If you are a sole trader or are thinking of becoming one here is all the vital information you need to understand to be a success
First off the basics..
What even is a sole trader?
A sole trader business is one of the simplest types of businesses to set up and run.
A sole trader can be defined as one person who is solely responsible for the business. The business is set up under the persons name and that person is entitle to keep all of the profit. However, the business is also responsible for all debts and tax owed.
What are the benefits to being a sole trader?
· Simple to operate
· The profits are yours to keep
· You don’t have to deal with Companies House, just HMRC
· It is cheaper
· Easy to set up. Easy to close down.
What are the disadvantages to being a sole trade?
· You are personally liable for the debts and taxes owed by the business
· If your profitable are reasonable then it can be less tax efficient to trade as a sole trader
All the details you need to know on registering as self-employed
If you’ve decided to start working for yourself, you must inform HMRC. It is best to register with the HMRC as so as you start trading. However you are allowed to trade for up to 3 months before HMRC can issue penalties for late registration.
What is a UTR number?
A UTR number is a reference that is issued to you as a taxpayer. You will need to quote this number whenever you are in correspondence with the HMRC.
Book keeping is a term used to describe the process in which a record is kept of the transactions, which have taken place within a business, such as income earned and expenditure.
What expenses can you claim?
· Staff costs and wages
· Motor expenses
· Materials and goods that you sell
· Use of your home as an office
· Repairs and renewals
· Admin costs
· Advertising and marketing costs
· Business insurances
· Memberships and subscription fees
· Work Clothing
· Professional fees
· Travel and subsistence
· Bank Charges and interest
· Capital expenditure
It is not a legal requirement to have a sole trader bank account. However, we strongly recommend that you do open a business account and use it solely for your business transactions. Separating your personal and business transactions will mean that your bookkeeping is much more straight forward.
When is the tax year?
The tax year is the period on which you are taxed by the HMRC. In the UK, the tax year is 6th April to 5th April each year. This is in some cases different due to the sole trader starting to trade part way through a tax year and opting to do their year-end to be one year from the date of commencement.

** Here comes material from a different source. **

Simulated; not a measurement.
{"property": "energy of a planar fault", "host": "AlN", "host_structure": "wurtzite", "fault": "inversion domain boundary of the type IDB* on (1 0 -1 0)", "condition": "−3% of normal strain", "series": ["The inversion domain boundary of the type IDB* on (1 0 -1 0) in wurtzite AlN, by normal strain"], "definition": "The energy is the excess over the perfect crystal, for each unit of the fault's area. The two elements change places across the boundary, and one side is shifted by c/2, so that as built no like atoms bond. The strain lies along the normal, with the plane's lattice held, and the crystal free to shear. Every functional's energy is at r²SCAN's constant normal stress, and counts the work done against that, which is most of the strain's effect, so their agreement on it says little.", "method": "r²SCAN, with plane waves and PAW, in a periodic cell of 88 atoms with no vacuum, and two boundaries in its 57 Å. Its structure was searched for in the unstrained neutral crystal. The learned potential PET-MAD relaxed 4 shaken starts, and 4 in cells doubled in the plane. r²SCAN relaxed the ideal structure, the potential's lowest and a shake of the best, with the atoms and the cell's third vector free. No atom was added or removed. The best was then shaken and relaxed again with the normal strain, so a quite different form that this favours would be missed. The plane waves faded out smoothly about a cutoff of 510 eV, with Gaussian smearing of 0.01 eV, and energies are taken to zero width. It was relaxed on 9×6×1 k-points, and its energy is on 15×9×1. The DFT code's search for lower electronic states ran on each final structure, and included magnetic ones. HSE06, PBEsol and LDA repeated it as single points on r²SCAN's structures, at 480, 480 and 480 eV. The structures were scaled by 1.002 for PBEsol and 0.994 for LDA, which brings the pure host to that functional's own volume. HSE06 took the coarser mesh, and its energies add r²SCAN's change from that to the finer one. TASK gave band edges alone. There is no spin–orbit coupling, and no vibration or temperature. Neighbours are listed out to 2.30 Å, or to 1.22 times the nearest one's distance if that is more.", "known_errors": "Boundaries of this sort haven't been checked against measurements. Cells half as long again moved 14 faults' energies by 1.2 mJ/m² (0.5%) on average, and at most by 9 (2.5%). A search with about three times the starts changed none of 19 boundaries drawn at random. The effect of strain or of carriers hasn't been checked against measurements.", "fault_energy_mJ_per_m2": {"r2SCAN": 277, "HSE06": 275, "PBEsol": 288, "LDA": 301}, "agreement": "The methods agree on the sign. They span 26, or 9% of their mean size.", "band_edges": {"about": "These are one-electron levels of the repeated cell, with no exciton. Each shift is from the perfect crystal's edge, aligned by the atoms' potentials midway between faults, and a narrowing over the gap means that the bands overlap. r²SCAN looked for the edges at the crystal's valleys and along lines of the plane's zone, and the other functionals took its best k-points, which are in the cell's first two reciprocal vectors. A share is a level's within 4 Å of a fault's middle, where 27% of the atoms lie. A level that the fault binds weakly or repels depends on the faults' spacing. A shift away from the gap comes from the repetition, and a lone fault has none. Against 12 measured falls of an exciton's energy at stacking faults, HSE06's narrowing had a median error of 23% (0.03 eV). It was within 15% for six of seven faults in 4H-SiC and 78% too large for the (4,1) fault, and 31 to 52% too small in GaN, ZnO and GaAs. Other boundaries' levels weren't checked. Cells half as long again moved five narrowings by 0.02 eV (14%) on average, and more than doubled 3C-SiC's, which is polar.", "HSE06": {"perfect_gap_eV": 5.956, "narrowing_eV": 0.111, "last_filled_level": {"shift_eV": 0.097, "share_near_a_fault": 0.88, "k_in_the_plane": [0.0, 0.0]}, "first_empty_level": {"shift_eV": -0.015, "share_near_a_fault": 0.31, "k_in_the_plane": [0.0, 0.0]}}, "r2SCAN": {"perfect_gap_eV": 5.243, "narrowing_eV": 0.1, "last_filled_level": {"shift_eV": 0.086, "share_near_a_fault": 0.9, "k_in_the_plane": [0.0, 0.0]}, "first_empty_level": {"shift_eV": -0.015, "share_near_a_fault": 0.31, "k_in_the_plane": [0.0, 0.0]}}, "TASK": {"perfect_gap_eV": 6.245, "narrowing_eV": 0.101, "last_filled_level": {"shift_eV": 0.089, "share_near_a_fault": 0.9, "k_in_the_plane": [0.0, 0.0]}, "first_empty_level": {"shift_eV": -0.011, "share_near_a_fault": 0.3, "k_in_the_plane": [0.0, 0.0]}}, "agreement_on_the_narrowing": "The methods agree on the sign. They span 0.011, or 11% of their mean size."}, "at_the_fault_r2SCAN": {"energy_for_each_cell_of_the_plane_meV": 267.4, "area_of_that_cell_ang2": 15.47, "on_the_coarser_mesh_mJ_per_m2": 277, "expansion_along_the_normal_ang": 0.022, "nearest_inequivalent_atoms": [{"element": "Al", "height_ang": -4.35, "neighbours_ang": "1 N at 1.863, 2 N at 1.868, 1 N at 1.888", "bader_charge_e": 2.5}, {"element": "N", "height_ang": -4.34, "neighbours_ang": "1 Al at 1.863, 2 Al at 1.868, 1 Al at 1.888", "bader_charge_e": -2.5}, {"element": "N", "height_ang": -3.51, "neighbours_ang": "3 Al at 1.868, 1 Al at 1.884", "bader_charge_e": -2.5}, {"element": "Al", "height_ang": -3.5, "neighbours_ang": "3 N at 1.868, 1 N at 1.884", "bader_charge_e": 2.5}, {"element": "Al", "height_ang": -1.74, "neighbours_ang": "2 N at 1.851, 1 N at 1.869, 1 N at 1.874", "bader_charge_e": 2.51}, {"element": "N", "height_ang": -1.74, "neighbours_ang": "2 Al at 1.854, 1 Al at 1.868, 1 Al at 1.874", "bader_charge_e": -2.51}, {"element": "N", "height_ang": -0.93, "neighbours_ang": "3 Al at 1.852, 1 Al at 1.909", "bader_charge_e": -2.5}, {"element": "Al", "height_ang": -0.92, "neighbours_ang": "3 N at 1.854, 1 N at 1.909", "bader_charge_e": 2.5}]}, "perfect_crystal_r2SCAN": {"space_group": "P6_3mc (186)", "unstrained_cell_to_which_the_indices_refer": {"a_ang": 3.107, "b_ang": 3.107, "c_ang": 4.979, "alpha": 90.0, "beta": 90.0, "gamma": 120.0}, "bulk_modulus_at_fixed_shape_and_sites_GPa": 211, "unstrained_gap_eV": 4.91, "stress_xx_yy_zz_GPa_tension_positive": [-4.8, -3.3, -12.7], "atoms": [{"element": "Al", "neighbours_ang": "1 N at 1.862, 2 N at 1.870, 1 N at 1.887", "bader_charge_e": 2.5}, {"element": "N", "neighbours_ang": "1 Al at 1.862, 2 Al at 1.870, 1 Al at 1.887", "bader_charge_e": -2.5}]}, "structure_r2SCAN": {"space_group": "Pnnm (58)", "cell_ang": [[3.107, 0.0, 0.0], [0.0, 4.979, 0.0], [0.0, 0.0, 57.466]], "atoms_ang": ["Al 0.001 -0.043 0.856", "N 0.001 3.049 0.867", "Al 1.554 2.446 1.715", "N 1.554 0.559 1.704", "Al 1.554 -0.043 3.466", "N 1.554 3.049 3.477", "Al 0.001 2.446 4.325", "N 0.001 0.559 4.314", "Al 0.001 -0.043 6.076", "N 0.001 3.049 6.087", "Al 1.554 2.446 6.935", "N 1.554 0.559 6.924", "Al 1.554 -0.042 8.687", "N 1.554 3.049 8.697", "Al 0.001 2.443 9.540", "N 0.001 0.559 9.534", "Al 0.001 -0.047 11.302", "N 0.001 3.058 11.304", "Al 1.554 2.458 12.120", "N 1.554 0.549 12.113", "N 1.554 2.550 13.971", "Al 1.554 0.641 13.964", "N 0.001 0.041 14.780", "Al 0.001 3.146 14.781", "N 0.001 2.540 16.550", "Al 0.001 0.656 16.544", "N 1.554 0.050 17.386", "Al 1.554 3.141 17.396", "N 1.554 2.540 19.159", "Al 1.554 0.653 19.149", "N 0.001 0.050 19.996", "Al 0.001 3.142 20.007", "N 0.001 2.540 21.769", "Al 0.001 0.653 21.758", "N 1.554 0.050 22.607", "Al 1.554 3.142 22.618", "N 1.554 2.540 24.379", "Al 1.554 0.653 24.368", "N 0.001 0.050 25.217", "Al 0.001 3.142 25.228", "N 0.001 2.540 26.989", "Al 0.001 0.653 26.978", "N 1.554 0.050 27.827", "Al 1.554 3.142 27.838", "N 1.554 2.540 29.600", "Al 1.554 0.653 29.588", "N 0.001 0.050 30.437", "Al 0.001 3.142 30.448", "N 0.001 2.540 32.210", "Al 0.001 0.653 32.199", "N 1.554 0.050 33.047", "Al 1.554 3.142 33.058", "N 1.554 2.540 34.820", "Al 1.554 0.653 34.809", "N 0.001 0.050 35.657", "Al 0.001 3.143 35.668", "N 0.001 2.540 37.430", "Al 0.001 0.651 37.420", "N 1.554 0.050 38.267", "Al 1.554 3.145 38.273", "N 1.554 2.531 40.037", "Al 1.554 0.656 40.035", "N 0.001 0.060 40.846", "Al 0.001 3.130 40.852", "Al 0.001 -0.031 42.697", "N 0.001 3.039 42.703", "Al 1.554 2.443 43.514", "N 1.554 0.568 43.512", "Al 1.554 -0.046 45.276", "N 1.554 3.049 45.283", "Al 0.001 2.448 46.129", "N 0.001 0.559 46.119", "Al 0.001 -0.044 47.881", "N 0.001 3.049 47.892", "Al 1.554 2.446 48.740", "N 1.554 0.559 48.729", "Al 1.554 -0.043 50.491", "N 1.554 3.049 50.502", "Al 0.001 2.446 51.351", "N 0.001 0.559 51.339", "Al 0.001 -0.043 53.101", "N 0.001 3.049 53.112", "Al 1.554 2.446 53.961", "N 1.554 0.559 53.950", "Al 1.554 -0.043 55.711", "N 1.554 3.049 55.722", "Al 0.001 2.446 56.571", "N 0.001 0.559 56.560"]}, "run_times": ["r²SCAN relaxation of the perfect crystal, in the DFT code (4 atoms): 10 s on 8 vCPUs (AMD EPYC).", "a search of a boundary's structures on the learned potential PET-MAD (88 atoms): 56 s on 16 vCPUs (AMD EPYC).", "r²SCAN relaxation of a fault, with single points of it and of the perfect crystal, in the DFT code (88 atoms): 711 s on 16 vCPUs (AMD EPYC).", "r²SCAN relaxation of a fault under its strain or carriers, with single points of it and of the perfect crystal, in the DFT code (88 atoms): 557 s on 16 vCPUs (AMD EPYC).", "HSE06 single points on r²SCAN's structures, in the DFT code (88 atoms): 635 s on 32 vCPUs (Intel Xeon).", "PBEsol search for the perfect crystal's volume, in the DFT code (4 atoms): 4 s on 8 vCPUs (AMD EPYC).", "PBEsol single points on r²SCAN's structures, in the DFT code, 2 runs (88 atoms): 59 to 70 s each on 16 vCPUs (AMD EPYC, Intel Xeon).", "LDA search for the perfect crystal's volume, in the DFT code (4 atoms): 4 s on 8 vCPUs (AMD EPYC).", "LDA single points on r²SCAN's structures, in the DFT code, 2 runs (88 atoms): 62 to 98 s each on 16 vCPUs (AMD EPYC, Intel Xeon).", "TASK single points on r²SCAN's structures, in the DFT code, 2 runs (88 atoms): 68 to 253 s each on 16 vCPUs (AMD EPYC, Intel Xeon)."]}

How much tax and national insurance will a sole trader have to pay?
Every person in the UK is entitled to a tax-free allowance. This is the amount of profit that can be earned before a tax payable. Over the allowances the rates are 20% (which can increase to 40% above another threshold) and 9% national insurance.
These rates can change so stay up to date by check the HMRC official site.
How can a sole trader take money from my business?
As a sole trader the profits generated from the business belong to you. You can simply take the money you need from the business as and when you like. However, it is wise to set aside a portion of your profits to cover your tax bill.
Registering as an employer?
If you take on an employee you will need to register as an employer with the HMRC straight away and start running payroll.